[Prompt] Scan the data below and copy each line where "Fermi" occurs.

☆ ☆ ☆ ☆ ☆

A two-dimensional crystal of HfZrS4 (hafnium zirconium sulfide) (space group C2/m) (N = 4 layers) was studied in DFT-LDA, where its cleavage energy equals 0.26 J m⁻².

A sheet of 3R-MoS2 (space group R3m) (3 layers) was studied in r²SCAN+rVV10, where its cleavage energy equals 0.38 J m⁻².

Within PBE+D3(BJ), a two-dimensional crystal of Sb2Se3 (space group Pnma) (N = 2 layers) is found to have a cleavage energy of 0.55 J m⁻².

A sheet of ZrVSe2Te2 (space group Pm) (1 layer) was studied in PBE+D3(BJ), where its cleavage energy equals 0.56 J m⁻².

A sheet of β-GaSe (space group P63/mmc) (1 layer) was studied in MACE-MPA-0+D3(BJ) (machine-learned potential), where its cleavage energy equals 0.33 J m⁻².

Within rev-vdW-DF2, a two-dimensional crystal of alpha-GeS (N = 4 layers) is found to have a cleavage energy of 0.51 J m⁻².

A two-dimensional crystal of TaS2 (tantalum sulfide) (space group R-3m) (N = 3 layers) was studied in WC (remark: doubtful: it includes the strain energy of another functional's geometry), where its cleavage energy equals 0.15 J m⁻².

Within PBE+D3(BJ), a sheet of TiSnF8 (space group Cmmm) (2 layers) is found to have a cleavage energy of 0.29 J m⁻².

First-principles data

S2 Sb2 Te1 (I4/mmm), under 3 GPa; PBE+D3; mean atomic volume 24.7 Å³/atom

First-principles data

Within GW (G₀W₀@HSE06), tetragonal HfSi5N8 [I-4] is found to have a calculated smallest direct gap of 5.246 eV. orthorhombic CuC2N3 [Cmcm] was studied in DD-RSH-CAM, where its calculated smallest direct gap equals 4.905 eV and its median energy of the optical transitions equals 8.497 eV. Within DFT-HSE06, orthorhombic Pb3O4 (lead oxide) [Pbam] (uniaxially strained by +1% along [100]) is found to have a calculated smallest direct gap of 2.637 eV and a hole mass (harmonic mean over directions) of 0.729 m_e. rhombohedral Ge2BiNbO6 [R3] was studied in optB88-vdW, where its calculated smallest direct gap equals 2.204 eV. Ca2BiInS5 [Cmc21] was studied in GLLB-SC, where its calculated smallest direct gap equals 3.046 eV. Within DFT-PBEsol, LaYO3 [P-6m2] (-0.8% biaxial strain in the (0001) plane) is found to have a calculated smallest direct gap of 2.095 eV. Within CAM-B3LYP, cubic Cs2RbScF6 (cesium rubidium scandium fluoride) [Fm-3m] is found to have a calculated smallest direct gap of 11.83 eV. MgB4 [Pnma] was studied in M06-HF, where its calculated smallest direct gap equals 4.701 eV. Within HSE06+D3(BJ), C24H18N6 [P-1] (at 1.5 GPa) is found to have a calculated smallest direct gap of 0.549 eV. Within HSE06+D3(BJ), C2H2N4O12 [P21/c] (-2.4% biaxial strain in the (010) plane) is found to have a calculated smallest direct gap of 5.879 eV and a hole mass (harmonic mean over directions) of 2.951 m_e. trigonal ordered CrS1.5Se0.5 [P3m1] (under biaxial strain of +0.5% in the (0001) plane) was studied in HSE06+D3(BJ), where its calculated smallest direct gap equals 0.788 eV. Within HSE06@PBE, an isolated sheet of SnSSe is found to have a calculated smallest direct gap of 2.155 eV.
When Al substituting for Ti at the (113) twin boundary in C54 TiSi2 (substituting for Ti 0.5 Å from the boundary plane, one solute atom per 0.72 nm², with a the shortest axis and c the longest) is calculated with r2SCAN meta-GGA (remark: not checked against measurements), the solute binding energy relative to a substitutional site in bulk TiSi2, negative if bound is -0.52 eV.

☆ ☆ ☆ ☆ ☆

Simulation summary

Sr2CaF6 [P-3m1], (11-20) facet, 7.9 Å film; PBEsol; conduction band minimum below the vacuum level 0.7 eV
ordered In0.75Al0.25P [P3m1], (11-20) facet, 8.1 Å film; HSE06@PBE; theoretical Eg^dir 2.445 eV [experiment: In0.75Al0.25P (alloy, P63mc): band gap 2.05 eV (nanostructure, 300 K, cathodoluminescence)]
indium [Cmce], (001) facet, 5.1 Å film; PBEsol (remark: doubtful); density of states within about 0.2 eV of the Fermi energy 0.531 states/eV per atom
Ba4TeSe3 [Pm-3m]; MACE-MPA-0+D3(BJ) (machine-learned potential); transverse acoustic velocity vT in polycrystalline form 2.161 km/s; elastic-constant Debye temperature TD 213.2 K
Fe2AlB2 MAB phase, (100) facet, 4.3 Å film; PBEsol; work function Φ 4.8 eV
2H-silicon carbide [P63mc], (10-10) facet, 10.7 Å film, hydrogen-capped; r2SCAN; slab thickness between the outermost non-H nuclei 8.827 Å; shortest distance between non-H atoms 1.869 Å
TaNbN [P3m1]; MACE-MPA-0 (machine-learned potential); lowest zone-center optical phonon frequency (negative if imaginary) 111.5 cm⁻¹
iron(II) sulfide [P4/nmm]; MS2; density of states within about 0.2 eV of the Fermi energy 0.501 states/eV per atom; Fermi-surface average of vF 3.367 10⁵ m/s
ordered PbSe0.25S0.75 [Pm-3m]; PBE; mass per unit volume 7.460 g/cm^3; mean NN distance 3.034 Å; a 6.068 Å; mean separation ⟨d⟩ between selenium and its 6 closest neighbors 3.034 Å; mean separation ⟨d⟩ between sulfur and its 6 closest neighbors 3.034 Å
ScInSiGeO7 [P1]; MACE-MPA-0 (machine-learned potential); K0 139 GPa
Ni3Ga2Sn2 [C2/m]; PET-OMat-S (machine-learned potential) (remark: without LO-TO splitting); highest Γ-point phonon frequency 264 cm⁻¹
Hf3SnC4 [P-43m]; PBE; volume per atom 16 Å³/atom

☆ ☆ ☆ ☆ ☆

[Result]
indium [Cmce], (001) facet, 5.1 Å film; PBEsol (remark: doubtful); density of states within about 0.2 eV of the Fermi energy 0.531 states/eV per atom
iron(II) sulfide [P4/nmm]; MS2; density of states within about 0.2 eV of the Fermi energy 0.501 states/eV per atom; Fermi-surface average of vF 3.367 10⁵ m/s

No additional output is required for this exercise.